EXERCISE DIRECTIONS → Copy, from the entries below, each line in which the string "calculated" appears.

====== RAW DATA

scalar-relativistic CCSD(T) gives the Mg–Lu pair (neutral atoms, isolated) (lowest electronic state found, relative to the separate atoms) (remark: not checked against measurements) an interaction energy (1.2 Å apart) of 49.15 eV, an interaction energy (1.3 Å apart) of 33.85 eV, an interaction energy (1.4 Å apart) of 23.59 eV, an interaction energy (1.5 Å apart) of 16.79 eV, an interaction energy (1.6 Å apart) of 12.23 eV and an interaction energy (1.8 Å apart) of 6.849 eV.
RPBE gives a single Ru adatom on Co(0001) with Bi in a quarter of its top layer (remark: the added element's arrangement is assumed) a distance to the nearest Co atom (at the easiest hop's saddle) of 2.24 Å, a height above the clean surface's outermost atom (at the easiest hop's saddle) of 0.56 Å, a Bader charge (at the easiest hop's saddle) of -0.23 e and a magnitude of its Hirshfeld spin moment (at the easiest hop's saddle) of 1.49 μB.
RPBE on rescaled rev-vdW-DF2 geometries gives Br substituting for one Si atom in the top layer of the Co/Si-terminated CoSi(100) surface (Br relaxes off the site) (remark: the same calculation in rev-vdW-DF2 missed its lab check on pure metals; the clean slab may be magnetic) a substitution energy (Br taken from gaseous HBr minus ½ H2, Si returned to solid Si) of 0.52 eV.
r²SCAN predicts that an O atom (bonded to 2 In, 1 Ga and 1 Zn; 3.19 Å from the defect) at an O vacancy holding one H (charge +1; as H on metal; the missing O was bonded to 3 In and 1 Ga; nearest metals In at 2.1 Å, In at 2.2 Å, Ga at 2.3 Å, In at 2.3 Å and Ga at 3.3 Å) in glassy InGaZnO4 (remark: such values missed their lab check; a learned potential made the glass) has a quadrupole coupling C_Q of ¹⁷O of -1.61 MHz and a field-gradient asymmetry η of 0.66.
r2SCAN+rVV10 gives the reaction Si-H + H2 → Si-H + H2 of one molecule with one Si-H bond in hydrogenated amorphous silicon, with 10% H (modelled as H12Si108) (at one 1.5 Å bond picked for a low transition state, with the attacked Si bonded to 1 H and 3 Si, and the leaving H to 1 Si, before the molecule comes) (remark: a learned potential made the glass) a Bader charge of the attacked Si of 0.58 e and a Bader charge of the leaving H of -0.62 e.
optB88-vdW//rev-vdW-DF2 predicts that the reaction CH3N(C)CH2CH2N(CH)CH3* → CH3N(C)CH2CH2NCH3* + CH* on Al/Ni-terminated NiAl(110) (remark: the same calculation in rev-vdW-DF2 missed its lab check) has an activation barrier from the adsorbed reactant of 0.72 eV.
PBEsol ΔSCF on r2SCAN+rVV10 geometries predicts that a surface Al atom (bonded to 3 N, and to F of the adsorbate; 2.0 Å below the adsorbate-free surface's top heavy atom) beside reacted F2 (split into HF (with H from the slab, with no bond to the surface) and F (on Al)) on AlN(0001) with 0.75 ML NH2 and 0.25 ML NH3 together capping every top Al atom (coverage 1.00 per nm²) (remark: its lab check passed, but had no case like this; the slab has an unscreened polarization field; the slab's own field lowers the top's lines by roughly 0.55 eV against the substrate's; its calibration, in a metal, may not carry over; other products may be lower) has a core-level Al 2p3/2 binding energy (from the vacuum level of the adsorbate-free surface, calibrated to one measured line) of 77.41 eV.
HSE06-D3(BJ)//r2SCAN+rVV10 gives the reaction In (adatom) + Al (top layer) → In (top layer) + Al (adatom) (an adatom's exchange into the top layer) on clean AlN(11-20) (1.07 nm² cell) (remark: not checked against measurements) an activation barrier (from an intermediate) of 3.44 eV and a reverse barrier (from an intermediate) of 0.27 eV.
r2SCAN-D4//ωB97X-D3(BJ) gives the gas-phase dissociative ionization e⁻ + GeH2(thf) → GeH(thf) + H⁺ + 2 e⁻ (thf: tetrahydrofuran) (remark: not checked against measurements) a thermochemical threshold energy at 0 K of 16.54 eV.
r²SCAN gives oxygen vacancy with incorporated hydrogen near the interface between amorphous HfO2 and the amorphous InGa3Zn2O8 beneath it (1.0 Å into the amorphous HfO2 from interface 1) (remark: one site in one model; shallow levels aren't counted; the passivant doesn't stay bonded at the defect; includes a wider rearrangement of the stack) a stable charge across the gap of amorphous InGa3Zn2O8 of 3 e.
r2SCAN+rVV10 gives a shorted metal-ferroelectric-metal structure of Pca2_1 ZrO2(001) with Mo-terminated MoN(0001) as top and bottom electrodes (8 cation planes thick, NiAs-type MoN strained to fit the film, abrupt single-domain model, polarization counted from cubic fluorite, planes counted from the interface that the polarization points away from) (remark: not checked against measurements; the electrode is strained by up to 7.6%) a mean cation Bader charge in cation plane 7 of 2.67 e and a mean cation Bader charge in cation plane 8 of 2.30 e.
r2SCAN on HSE06 geometries gives the vacancy-lanthanum pair (VO–LaHf) in monoclinic hafnia (charge 0, spin 1/2, on the O site with 3 Hf at a mean 2.08 Å, about C1 symmetry, nucleus: La with 7 O at 2.23 to 3.13 Å, part of the defect, 3.74 Å from the atom with the most spin) (remark: hardly checked against measurements for such a metal; the isotropic part lacks core polarization) an isotropic ¹³⁹La hyperfine coupling a of 413 MHz and an axial ¹³⁹La hyperfine coupling b (A∥ = a + 2b) of 43.5 MHz.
First-principles data

Q: What does DFT (PBE) give for La₂MoSbSe₂ [P4̄m2]?
A: The a is 4.064 angstrom, the unit-cell parameter c is 9.664 angstrom, the theoretical density is 6.797 g/cm³, the average nearest-neighbor distance is 2.955 angstrom, the shortest Sb nearest-neighbour distance is 2.874 angstrom and the distance from Sb to its farthest first-shell neighbor is 2.874 angstrom.

Task: estimate the PET-OMat-S (machine-learned potential) result for PdNi₃Ge₄ [Pm] (uniaxially strained by -0.8% along [100]).
Answer: V/N 14 A^3/atom

Q: What does DFT (PBE) give for RhAgCd₂ [Fm3̄m]?
A: The V/N is 18 A^3/atom.

Task: estimate the DFT-LDA result for Hf₄ZrSe₁₀ [P3̄m1] (remark: doubtful: it includes the strain energy of another functional's geometry).
Answer: E_form -1.3 eV per atom

Task: estimate the DFT (PBE) result for LiAgF₂ [R3̄m].
Answer: E_form -2.0 eV per atom

Task: estimate the r2SCAN+rVV10 result for Ge₂OF₂ [C2/m].
Answer: E_form -1.9 eV per atom

Q: What does Stillinger-Weber (force field) give for a two-dimensional crystal of MoSSe (remark: without LO-TO splitting)?
A: The highest Γ-point phonon frequency is 480 cm⁻¹.

Task: estimate the DFT (r2SCAN) result for GaB₂As₃ [P3m1].
Answer: elastic stiffness coefficient c33 271.6 GPa, elastic stiffness coefficient c44 74.91 GPa, ν (Hill average) 0.184, calculated Vickers hardness (empirical relation) 12.79 GPa, v_L (polycrystal) 6.436 km s⁻¹ and transverse elastic wave velocity in the polycrystal 4.005 km s⁻¹

Q: What does LAK give for Sr₂HfRuO₆ [I4/m] (+2% (100) biaxial strain)?
A: The magnetic moment per atom is 0.2 μB per atom.

Task: estimate the DFT (r2SCAN) result for K₂PbCuBr₆ [Fm3̄m] (remark: doubtful).
Answer: electronic DOS in a window of about ±0.2 eV centered on the Fermi energy 0.197 states/eV per atom

Q: What does DFT (PBE) give for Fe₆GaBi [P6̄m2] (AFM stacking of FM (0001) layers)?
A: The electronic DOS in a window of about ±0.2 eV centered on the Fermi energy is 1.012 states/eV per atom, the degree of spin polarisation around E_F is 0.06 %, the largest atomic spin magnetic moment is 2.202 Bohr magnetons and the energy relative to the ferromagnetically initialized state is 169.3 meV per Fe atom.

Q: What does HSE06@PBE give for Cs₂HgCl₄ (cesium tetrachloromercurate) [P2₁]?
A: The calculated lowest direct bandgap is 4.356 eV.

Q: What does AM05 give for SrZn₂Sb₂ [P3̄m1]?
A: The V/N is 27 A^3/atom.
In the lab, it shows a volume of 27.06 Å³/atom (diffraction).

Q: What does DFT (PBEsol) give for RbScTiO₄ [I4mm] (remark: without LO-TO splitting)?
A: The highest Γ-point phonon frequency is 882 cm⁻¹.

Task: estimate the PBE+U result for Y₂Mn₂O₇ [Fd3̄m] (+1.5% (001) biaxial strain).
Answer: magnetic moment per atom 0.5 μB per atom
Experimentally, unstrained Y2Mn2O7 (Fd-3m) has a saturation moment per atom of 0.4818 μB (powder, 5 K, magnetization versus field).

Q: What does MS2 give for MgYAuPb [F-43m] (+2% biaxial strain in the (001) plane)?
A: The V/N is 23 A^3/atom.

Q: What does DFT (PBE) give for TlO₄Cl [F4̄3m] (+3% (001) biaxial strain) (remark: doubtful)?
A: The direction-averaged hole mass m_h (harmonic mean) is 3.541 m0.

Q: What does DFT (PBE) give for HfTi₃O₈ [P4̄m2]?
A: The calculated lowest direct bandgap is 2.253 eV.

Q: What does hybrid DFT (HSE06) give for MgCr₄S₈ [R3m]?
A: The calculated electronic band gap is 0.0 eV.

Task: estimate the DFT (r2SCAN) result for SrInVO₄ [I4mm] (pressurized to 5 GPa).
Answer: a 3.762 angstrom, unit-cell parameter c 12.49 angstrom, theoretical density 5.965 g/cm³ and average nearest-neighbor distance 2.049 angstrom

Task: estimate the SCAN result for TaWCrAsP₂ [Cm].
Answer: electronic DOS in a window of about ±0.4 eV centered on the Fermi energy 0.499 states/eV per atom

Task: estimate the MACE-MPA-0 (machine-learned potential) result for TlGaP2 [R3m].
Answer: E_form -0.1 eV per atom

Task: estimate the DFT (PBEsol) result for GeSiO4 [I-4] (-3% biaxial strain in the (001) plane, other dimensions held).
Answer: calculated lowest direct bandgap 4.830 eV

Q: What does PET-OMat-S (machine-learned potential) give for Mn₃Fe₃GaBi [P6̄m2]?
A: The Voigt–Reuss–Hill shear modulus is 40.99 GPa, the E_VRH is 101.3 GPa, the elastic stiffness coefficient c11 is 116.9 GPa, the elastic stiffness coefficient c12 is 58.73 GPa, the elastic stiffness coefficient c13 is 19.48 GPa and the elastic stiffness coefficient c33 is 146.1 GPa.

{"compound": "LiCuGa2S4", "space_group": "I-42m, No. 121", "system": "neutral Cu(Ga) center, 32-atom cell, from the pure elements", "method": "LDA", "remark": "doubtful: it includes the strain energy of another functional's geometry", "E_f [eV]": 2.43}
{"compound": "orthorhombic tridymite (SiO2)", "space_group": "C2221, No. 20", "system": "neutral V(Si) center, 36-atom cell, Si-rich", "method": "PBE", "remark": "doubtful: it includes the strain energy of another functional's geometry", "E_f [eV]": 14.11}
{"compound": "Zn6S2Se3Te", "space_group": "Pm", "system": "neutral Se interstitial, 24-atom cell, from the pure elements", "method": "r2SCAN", "E_f [eV]": 2.52}
{"compound": "MgO", "space_group": "P42/mnm, No. 136", "system": "neutral V(Mg) center, 32-atom cell, Mg-rich", "method": "MACE-MPA-0 (machine-learned potential)", "E_f [eV]": 7.42}
{"compound": "rock-salt ZrN", "space_group": "Fm-3m", "system": "neutral N interstitial, 32-atom cell, N-rich", "method": "r²SCAN+rVV10", "remark": "doubtful: it includes the strain energy of another functional's geometry", "E_f [eV]": 2.46}
{"compound": "GeSb2Se2Te2", "space_group": "R3m, No. 160", "system": "neutral V(Se) center (next to 3 Sb), 28-atom cell, from the pure elements", "method": "rev-vdW-DF2", "E_f [eV]": 1.51}
{"compound": "tetrataenite (NiFe)", "system": "neutral O(i) center, 32-atom cell, Fe-rich", "method": "r2SCAN", "E_f [eV]": 0.12}
{"compound": "K2PtH6", "space_group": "Fm-3m, No. 225", "system": "neutral V(H) center, 36-atom cell, from the pure elements", "method": "PBE", "E_f [eV]": 1.35}
{"compound": "C15 LaIr2", "system": "neutral V(La) center, 24-atom cell, Ir-rich", "method": "PET-MAD-S 1.6 (machine-learned potential)", "E_f [eV]": 1.38}
{"compound": "In3GaAlAs5", "space_group": "Cm, No. 8", "system": "neutral In(As) center (next to 3 Al and 1 In), 30-atom cell, from the pure elements", "method": "r2SCAN", "remark": "doubtful", "E_f [eV]": 2.97}
{"compound": "β-Y2Si2O7", "system": "neutral V(O) center (site 2 of 3), 33-atom cell, from the pure elements", "method": "r²SCAN+D3(BJ)-ATM", "E_f [eV]": 6.17}
{"compound": "Sn3SiO8", "space_group": "R-3, No. 148", "system": "neutral H(i) center, 24-atom cell, from the pure elements", "method": "MACE-MPA-0 (machine-learned potential)", "E_f [eV]": -0.04}
{"compound": "ScGaN2", "space_group": "R-3m, No. 166", "system": "neutral Sc(Ga) center, 28-atom cell, from the pure elements", "method": "LDA", "remark": "doubtful: it includes the strain energy of another functional's geometry", "E_f [eV]": -3.78}
{"compound": "zinc-blende SiGe", "space_group": "F-43m", "system": "neutral Ge-on-Si antisite, 32-atom cell, Ge-rich", "method": "LDA", "remark": "doubtful: it includes the strain energy of another functional's geometry", "E_f [eV]": -0.02}
{"compound": "HfTi2N3", "space_group": "P-3m1, No. 164", "system": "neutral V(N) center (next to 3 Hf and 3 Ti), 24-atom cell, from the pure elements", "method": "PBEsol", "remark": "doubtful", "E_f [eV]": 3.16}
{"compound": "Nb2WCN2", "space_group": "Amm2", "system": "neutral N vacancy (next to 2 Nb and 4 W), 30-atom cell, from the pure elements", "method": "PBEsol", "E_f [eV]": 3.89}
{"compound": "TiTaAl4", "space_group": "Amm2, No. 38", "system": "neutral V(Al) center (site 4 of 4), 36-atom cell, from the pure elements", "method": "rSCAN", "remark": "doubtful: it includes the strain energy of another functional's geometry", "E_f [eV]": 2.27}
{"compound": "HfMoN2", "space_group": "P-6m2", "system": "neutral Mo vacancy, 32-atom cell, from the pure elements", "method": "r2SCAN", "remark": "doubtful: it includes the strain energy of another functional's geometry", "E_f [eV]": -0.39}
{"compound": "Sc2GaAlO6", "space_group": "R3, No. 146", "system": "neutral V(Al) center, 40-atom cell, from the pure elements", "method": "PBEsol", "E_f [eV]": 12.56}
{"compound": "Ti2NbMoN4", "space_group": "P-3m1, No. 164", "system": "neutral V(N) center (next to 3 Nb and 3 Ti), 32-atom cell, from the pure elements", "method": "r2SCAN", "E_f [eV]": 3.28}
{"compound": "Hf2Zr2N3", "space_group": "R3m, No. 160", "system": "neutral V(N) center (next to 6 Zr), 28-atom cell, from the pure elements", "method": "rSCAN", "remark": "doubtful: it includes the strain energy of another functional's geometry", "E_f [eV]": 4.13}
{"compound": "HfZrC2", "space_group": "P4/nmm, No. 129", "system": "neutral Zr(Hf) center, 32-atom cell, from the pure elements", "method": "PBEsol", "E_f [eV]": 0.20}
{"compound": "phi-AgIn2", "space_group": "I4/mcm, No. 140", "system": "neutral V(In) center, 24-atom cell, Ag-rich", "method": "PET-OMat-S (machine-learned potential)", "E_f [eV]": 0.41}
{"compound": "In2GaAs3", "space_group": "P3m1, No. 156", "system": "neutral V(Ga) center, 24-atom cell, from the pure elements", "method": "PBE", "remark": "doubtful", "E_f [eV]": 3.02}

============

WRITTEN RESPONSE →
Answer: elastic stiffness coefficient c33 271.6 GPa, elastic stiffness coefficient c44 74.91 GPa, ν (Hill average) 0.184, calculated Vickers hardness (empirical relation) 12.79 GPa, v_L (polycrystal) 6.436 km s⁻¹ and transverse elastic wave velocity in the polycrystal 4.005 km s⁻¹
A: The calculated lowest direct bandgap is 4.356 eV.
A: The calculated lowest direct bandgap is 2.253 eV.
A: The calculated electronic band gap is 0.0 eV.
Answer: calculated lowest direct bandgap 4.830 eV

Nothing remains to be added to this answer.